I think everything changes once you become a teenager, and I'm not just talking physically. You become pressured into thinking you have to act or look a certain way in order to be perfect, and you trick yourself into believing that you can't be happy unless you look like a stick-thin model that's been airbrushed to the extreme. First of all, nobody is perfect. This will sound super cliché, but I truly believe that beauty is in the eye of the beholder. What you consider to be beautiful or "perfect" is going to be different to what somebody else thinks, so don't feel as if you have to conform to being this "ideal" human being, just be yourself!

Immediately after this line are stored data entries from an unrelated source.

Simulation summary

According to PET-MAD-S 1.6 (machine-learned potential), In3PAsSb (Cm) has a minimum optical phonon frequency ω_min at the Γ point (imaginary modes negative) of 48.82 cm^-1.
At the LDA level, AlSiGeTaO8 (I-4m2) shows a V/N of 9.9 Å3/atom.
At the SCC-DFTB (tight binding) level, the (001) surface of fcc silver (slab thickness = 8.1 Å) shows a surface energy per unit area of 1.20 J m-2. As measured, Ag (Fm-3m) has a mean surface energy of 1.14 J/m² (crystal-vapour).
According to LDA, the (100) surface of In3Al2As2Sb3 (Imm2) (slab thickness = 8.9 Å) (remark: doubtful: it includes the strain energy of another functional's geometry) has a surface energy per unit area of 0.61 J m-2.
At the PBEsol level, the (11-20) surface of hafnium nitride (P6_3mc) (slab thickness = 8.6 Å) shows a surface energy per unit area of 1.35 J m-2.
At the WC level, LiMnAsO4 (Pnma) (remark: not the ground state) shows a maximum site-projected spin moment of 4.391 Bohr magnetons.
According to LDA, a Mo dopant on a Nb site (site 1 of 2) in TaNb2BiO10 (Amm2) (substituted fraction x = 1/4) has a net spin magnetisation per cell of 0.992 Bohr magnetons and a maximum site-projected spin moment of 0.153 Bohr magnetons.
According to HSE06@PBE, a neutral Ge antisite on the Sn site (site 1 of 2) in SnGeSiN4 (Pm) (28 atoms/cell) has a computed largest eigenvalue gap in the neighborhood of the Fermi level of 3.103 eV and a computed energy separation between the highest filled and lowest empty states of 3.103 eV.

Na$_{3}$SrCrW$_{2}$ReO$_{12}$ (space group P1, No. 1) by r2SCAN+U → shear modulus 102 GPa, Young's modulus 251 GPa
First-principles data

Crystal  Symmetry  System  Theory  Remark  Calculated band gap [eV]
ordered BaHf0.5Zr0.5S3  P4mm, No. 99  -  DFT-HSE06  -  1.3
MgTl2Cl4(100)  C2/m, No. 12  d_slab = 11.6 Å  DFT-HSE06  -  4.3
Ta3WMo(100)  C2/m, No. 12  d_slab = 13.1 Å  DFT-HSE06  -  0.0
Ti2PtAgAl2  P-6m2  (11-20) surface, 4.4 Å film  r2SCAN+SOC  -  0.0
Pd5Zn2Al  I4/mmm, No. 139  -  BEEF-vdW  -  0.0
FeAsSb  P2/m, No. 10  -  DFT-HSE06  doubtful  0.5
La3AgAu  Cmcm, No. 63  -  DFT (LDA)  -  0.0
In2GaTe3  I4/mmm  (110) surface, 6.1 Å film  DFT (LDA)  -  0.0
Ti2WCu  P4/mmm, No. 123  -  TASK  -  0.0
Hf2S3  -  slab cut parallel to the (010) plane, thickness ≈ 11 Å, O substituted for the outermost S  DFT-r2SCAN  -  0.0
KCNSe(010)  P2_1/c, No. 14  d_slab = 7.5 Å  HSE12  -  5.0
VPt3(311)  Pm-3m, No. 221  d_slab = 3.5 Å  DFT-HSE06  -  0.0
CoAg2Cu3  P-3m1, No. 164  -  DFT-PBEsol  -  0.0
ordered Sc0.5Al0.5N(11-20)  P3m1, No. 156  d_slab = 5.0 Å  HSE12  -  3.1
TiMo6(010)  Fmmm, No. 69  d_slab = 11.1 Å  DFT-r2SCAN  -  0.0
LaPd2Au(001)  Pmma, No. 51  d_slab = 6.8 Å  DFT-HSE06  -  0.0
Ti2WNi(110)  P4/mmm, No. 123  d_slab = 6.6 Å  r2SCAN+rVV10  -  0.0
Ru2Ir3Zn(101)  P4/mmm, No. 123  d_slab = 13.1 Å  DFT-HSE06  -  0.0
BeGeSb2  I-42d  (110) surface, 8.2 Å film  DFT-HSE06  -  0.5
Sr4Au2N(001)  I4/mmm, No. 139  d_slab = 15.7 Å  HISS  -  0.0
ordered Ba0.5Sr0.5HfO3  Pm, No. 6  -  r2SCANh  -  4.7
Mn2Ge  I4/mmm  (001) surface, 6.1 Å film  DFT-HSE06  -  0.0
HfMo3  Immm  -  DFT-HSE06  -  0.0
BaAg2GaGe  -  slab cut parallel to the (100) plane, ≈9-Å-thick layer with the outermost Ag substituted by Au, indices in the ordered crystal's lattice basis  DFT-HSE06  -  0.0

One thing I've learnt recently is that in order to become more confident, you have to learn to let step outside of your comfort zone. Yes, it's difficult, but after you've done it once it becomes easier each time you do it. To give you an example, I absolutely HATED public speaking, but as an A Level student I knew that one way or another it was going to crop up, and sure enough it did. Once you accept that there is no way of sneaking out of it, you force yourself to just get on and do it, and afterwards you feel so much better. Don't get me wrong, I'm still not a fan of talking to large groups of people, but I've starting noticing recently that I haven't been getting myself into so much of a state. I used to blush and get panicky which would make me fluff up my words and all my sentences would get jumbled up and blah blah blah, but then I just thought: "who cares?" In the grand scheme of things, my 5-minute ramble about something English-y is not going to change the world, and it's not as if I'm being elected to become the next prime minister.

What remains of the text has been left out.